By Nikolaj Gammeltoft and Namitha Jagadeesh
NEW YORK - U.S. stocks fell, after the biggest weekly drop in five months for the Standard & Poor’s 500 Index, as sales of previously owned U.S. homes unexpectedly declined in March and investors weighed corporate earnings.
Caterpillar Inc. fluctuated between gains and losses as it cut its 2013 forecast. Halliburton Co. jumped 2.6 percent after reporting first-quarter profit that exceeded analysts’ estimates. Eldorado Gold Corp. gained 4 percent as the price of the precious metal rose. Power-One Inc. soared 56 percent after ABB Ltd. agreed to buy the maker of solar-power inverters for about $1 billion.
The S&P 500 lost 0.3 percent to 1,551.14 at 10:10 a.m. in New York. The gauge fell 2.1 percent last week, its biggest drop since November, as earnings from Bank of America Corp. and International Business Machines Corp. missed estimates. The Dow Jones Industrial Average fell 51.91 points, or 0.4 percent, to 14,495.60 today. Trading in S&P 500 stocks was 9.2 percent higher than the 30-day average at this time of day.
“We’re in the middle of earnings season and that continues to be a key driver,” Richard Sichel, who oversees about $1.8 billion as chief investment officer at Philadelphia Trust Co., said in a phone interview. “It’s important to us to hear what management teams are saying, how optimistic or pessimistic they sound about future growth.”

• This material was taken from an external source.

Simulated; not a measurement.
{"formula": "C17H17N3O", "space_group": "P2_1", "property": "effective masses", "method": {"name": "r²SCAN+rVV10 without spin–orbit coupling or phonons, as the bare bands' conductivity masses, averaged over each edge's carriers at 300 K", "program": "The DFT code and BoltzTraP2 26.3.1"}, "notes": ["A carrier's mass is the harmonic mean over directions.", "The distance to the next band is the least at one k-point, among the states within 0.1 eV of the edge.", "A density-of-states mass gives the effective density of states at 300 K, and can lie under the conductivity mass where a band isn't parabolic.", "Values are capped at 50 mₑ. A heavier mass is only rough, and the interpolation's noise can make it far too light.", "Coordinates of k are in the reciprocal axes of the conventional cell.", "The remaining notes are on the crystal's structure and ground state.", "In a crystal of molecules, the gap in r²SCAN+rVV10 was typically 35 to 45% narrower than by G₀W₀ in our tests."], "values": {"electron_mass_mₑ": "over 50", "electron_masses_by_direction_mₑ": {"along b": 49, "at 3° from [10−1]": "over 50", "at 3° from [101]": "over 50"}, "electron_density_of_states_mass_mₑ": 26, "effective_density_of_conduction_states_at_300_K_per_cm3": 3.4e+21, "conduction_bottom_at": "zone-boundary point k = (0.5, 0.5, −0.5)", "distance_to_the_next_conduction_band_eV": 0.0, "hole_mass_mₑ": 8.2, "hole_masses_by_direction_mₑ": {"along b": 3.3, "normal to the bc plane": 23, "along c": 46}, "hole_density_of_states_mass_mₑ": 11, "effective_density_of_valence_states_at_300_K_per_cm3": 9.5e+20, "valence_top_at": "near k = (0.47, 0.46, 0.12)", "distance_to_the_next_valence_band_eV": 0.0}, "structure": {"cell": {"a": 8.699, "b": 8.017, "c": 9.721, "beta": 97.24}, "sites": [["C", "2a", -0.0026, 0, 0.4013], ["C", "2a", 0.0058, 0.8124, 0.2062], ["C", "2a", 0.0717, 0.9409, 0.2917], ["C", "2a", 0.1071, 0.6518, 0.012], ["C", "2a", 0.1367, 0.2415, 0.776], ["C", "2a", 0.1412, 0.4273, 0.5762], ["C", "2a", 0.1536, 0.8069, 0.7979], ["C", "2a", 0.2069, 0.6921, 0.9005], ["C", "2a", 0.2102, 0.3004, 0.6671], ["C", "2a", 0.2185, 0.4779, 0.4534], ["C", "2a", 0.2413, 0.8419, 0.6919], ["C", "2a", 0.309, 0.4854, 0.1251], ["C", "2a", 0.3476, 0.6099, 0.897], ["C", "2a", 0.3653, 0.2318, 0.6446], ["C", "2a", 0.3835, 0.7633, 0.6892], ["C", "2a", 0.4009, 0.4793, 1.0031], ["C", "2a", 0.4357, 0.6477, 0.7905], ["H", "2a", 0.0142, 0.1396, 0.0327], ["H", "2a", 0.0468, 0.1008, 0.4672], ["H", "2a", 0.0426, 0.8676, 0.8016], ["H", "2a", 0.1561, 0.58, 0.3971], ["H", "2a", 0.1888, 0.1441, 0.8438], ["H", "2a", 0.1985, 0.9292, 0.6114], ["H", "2a", 0.2215, 0.3727, 0.382], ["H", "2a", 0.3384, 0.5172, 0.4832], ["H", "2a", 0.3218, 0.3706, 0.1851], ["H", "2a", 0.3454, 0.5904, 0.1939], ["H", "2a", 0.3622, 0.1746, 0.5419], ["H", "2a", 0.3883, 0.3561, 0.954], ["H", "2a", 0.4034, 0.1372, 0.7219], ["H", "2a", 0.4529, 0.3306, 0.6512], ["H", "2a", 0.4532, 0.7918, 0.6071], ["H", "2a", 0.4538, 0.0861, 0.2122], ["H", "2a", 0.4752, 0.9928, 0.9613], ["O", "2a", 0.1459, 0.4996, 0.0793], ["N", "2a", 0.1097, 0.7871, 0.1142], ["N", "2a", 0.2095, 0.9859, 0.2473], ["N", "2a", 0.2318, 0.8927, 0.1423]], "relaxed_in": "r²SCAN+rVV10", "starting_structure": "a measured one from the Crystallography Open Database"}, "ground_state": {"method": "r²SCAN+rVV10", "program": "dft", "energy_above_hull_meV_per_atom": 202, "magnetic_order": "none"}, "notes_on_the_results": {"notes": ["The conduction band comes within 0.02 eV of its bottom at a point near k = (0.47, 0.46, 0.12) too.", "Electrons, whose edge lies at the zone-boundary point k = (0.5, 0.5, −0.5): 49.2 mₑ along b, 95 at 3° from [10−1] and 520 at 3° from [101], with a harmonic mean of 92. Their band comes within 0.02 eV of that edge at a point near k = (0.47, 0.46, 0.12), where the gap counts as direct. Their density-of-states mass, with all bands and valleys, is 26.2 mₑ. Two bands meet at the edge, to within 5 meV.", "Two bands meet at the valence top, to within 5 meV."], "on_the_method": {"known_error": "We have no test on crystals of molecules or on bands as narrow as its electrons' and holes', whose masses depend strongly on the functional, and whose real carriers often hop as small polarons."}}, "run_times": {"this_property": ["r²SCAN+rVV10 single point with band energies, 6 runs (76 atoms, 18 k-points): from 14 s (bands at 2 k-points) to 2.4 min (bands at 320 k-points) on 16 vCPUs, summing to 7.6 min.", "BoltzTraP2, band interpolation and Boltzmann transport (76 atoms, 8 bands, 411 irreducible k-points): 4 s on 4 vCPUs (Intel Xeon).", "Together these used 2.0 vCPU-hours."]}}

Purchases of previously owned houses, tabulated when a contract closes, fell 0.6 percent to a 4.92 million annual rate last month, figures from the National Association of Realtors showed today in Washington. The median forecast of 75 economists surveyed by Bloomberg projected sales would increase to a 5 million rate. Prices climbed, reflecting more demand for higher- priced houses.
Eight S&P 500 companies including Netflix Inc. and Texas Instruments Inc. post their quarterly earnings today. Of the 106 that have reported so far, 72 percent have exceeded analysts’ predictions for earnings, data compiled by Bloomberg show. Profit at S&P 500 companies dropped 1.1 percent in the first three months of the year, according to forecasts compiled by Bloomberg. That would mark the first year-over-year decrease since 2009.
The S&P 500 has surged 129 percent from a 12-year low in 2009 as the Federal Reserve embarked on three rounds of bond purchases to stimulate the economy.
New York Fed Bank President William C. Dudley said European economic weakness and U.S. budget woes mean “more needs to be done” to shore up the global economy and financial regulation.